** TEXT SHOWN follows **
Our research has sought to better pinpoint the boundaries of one of the most remarkable urbanisations on the planet, and attempted to unveil what underpinned the changes undergone by this dynamic area.

Spatial Delineation

We can understand a metropolitan area as an integrated functional unit, in which a densely populated urban core is closely connected with the less-populated surrounding territories. Developed countries generally define the urban core by population size, and the functionally related peripheries by commuting rate.

But this method is not suitable for the BMA. For one thing, commuting data is still largely unavailable; and for another, most Chinese metropolitan areas are developed more through the spill-over of non-agricultural activities than through that of residents. Thus, as with many other scholars specialized in studying Chinese metropolitan areas, we use the development of non-agricultural activities instead (Hu, Zhou, and Gu. 2000).

Fast Spatial Expansion

By 2010, the BMA had 13 outer counties. Six of them were already part of the area in 1995. The other seven counties were incorporated between 1995 and 2010. In the first five years of this period, the expansion of the BMA was moderate. Only Miyun (the easternmost point of Beijing) and Sanhe (a county in the Langfang Prefecture bordering Beijing) had been incorporated. Then the next five years (2000-2005) saw an accelerated spatial expansion: three counties within Beijing (Pinggu, Daxing and Yanqing) and one county outside Beijing (Dachang) were incorporated.

The expansion then started to slow down between 2005 and 2010. In this period, only Xianghe was integrated into the already fully developed BMA. The large spatial coverage in 1995 and the continuous expansion in the following 15 years indicate that the BMA not only had an early formation, but also became very dynamic soon after.
** End of TEXT SHOWN **
_EXERCISE AIM_
According to the text on the spatial expansion of the BMA, which county was the only one integrated between 2005 and 2010?
** GIVEN ENTRIES follows **
Ir5Mg4Cr (P4/mmm) | ML-DFT-r2SCAN | stiffness coefficient c44: 119 GPa
Ba15Ge3Pd2Rh4 (Pca21) | ML-DFT-r2SCAN | lowest free-carrier plasma energy: 0.8 eV
Y6MnLa2 (P-62m) | ML-DFT-r2SCAN | logarithmic volume derivative of the magnetic moment: 0.6
LaSe2 (C2/m) | ML-r2SCAN shifted to the HSE06 gap with spin–orbit coupling | direct absorption onset at α = 10 μm⁻¹: 2.4 eV
Fe2PdAu (F-43m), (110) surface | ML-DFT-r2SCAN | half the trace of the surface stress tensor (tensile positive): 2.0 N/m
ThOs2Si2 (P4/nmm) | ML-DFT-r2SCAN | imaginary part of the interband dielectric function at 0.75 eV: 27
Rh4PdIn3 (P4/mmm) | ML-DFT-r2SCAN | longitudinal wave velocity: 4.8 km s⁻¹
Fe2P3O10Cl (C2) | ML-DFT-r2SCAN | F_vib(50 K): 90 meV/atom
SrS10 (Cmc21) | ML-DFT-r2SCAN | Debye temp.: 197 K
Tl2MoBr2Cl4 (I4/mmm) | ML-r2SCAN+U+rVV10 | hole effective mass mh* in the (001) plane: 1.9 mₑ
ScCo2Pd (P4/mmm) | ML-DFT-r2SCAN | ρ0 × λ: 14 ×10⁻¹⁶ Ω m²
BaWTeO5F2 (P21/c), Cl_O, in the growth environment that most promotes this defect | ML-r2SCAN with HSE06 band edges (remark: further charges may be stable) | defect formation energy of the +1 charge state for EF at the valence band edge: -1.2 eV
LuZrGe (Pnma) | ML-DFT-r2SCAN | total magnetic moment per atom: 0.03 μ_B/atom
AlF3 (R-3c), H_i, in the growth environment that most promotes this defect | ML-r2SCAN with HSE06 band edges (remark: further charges may be stable) | defect formation energy of the -1 charge state for EF at the valence band edge: 10.7 eV
Ca3S2Se (Immm) | ML-r2SCAN+rVV10 and r2SCAN | infrared intensity IIR of the strongest IR-active phonon: 679 km/mol
Mg3Zr2O7 (I4/mmm) | ML-r2SCAN+rVV10 | predicted smallest direct gap: 3.5 eV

Within ML-r²SCAN, Ba₃CaPd(111̄) [Cm] is found to have a surface formation energy of 0.35 J/m2.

BeGa4S7 in Imm2 by ML-r2SCAN meta-GGA → modulus of elasticity in shear 30 GPa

Machine-learning estimates for real and hypothetical materials:

| Crystal | Space group | Functional | ε<sub>2</sub>^inter(2 eV) |
|---|---|---|---|
| Ba<sub>2</sub>Zn<sub>9</sub>Ag<sub>3</sub>Au<sub>10</sub> | P4/nmm, no. 129 | ML-DFT-r2SCAN | 14.6 |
- ZnBeInPN4 (Pc, No. 7), (010) surface: ML-r²SCAN ionization energy 5.22 eV
- SbAuSe3 (C2, No. 5), (100) surface: ML-r2SCAN+rVV10 ionization energy 5.50 eV
- thallium bismuth indium sulfide Tl2BiInS4 (R-3m, No. 166), (0001) surface: ML-r2SCAN+rVV10 ionization energy 4.49 eV
- rubidium sulfide Rb2S (Fm-3m, No. 225), (111) surface: ML-r2SCAN+rVV10 ionization energy 3.02 eV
** End of GIVEN ENTRIES **
_RESPONSE TO THIS TASK_
Xianghe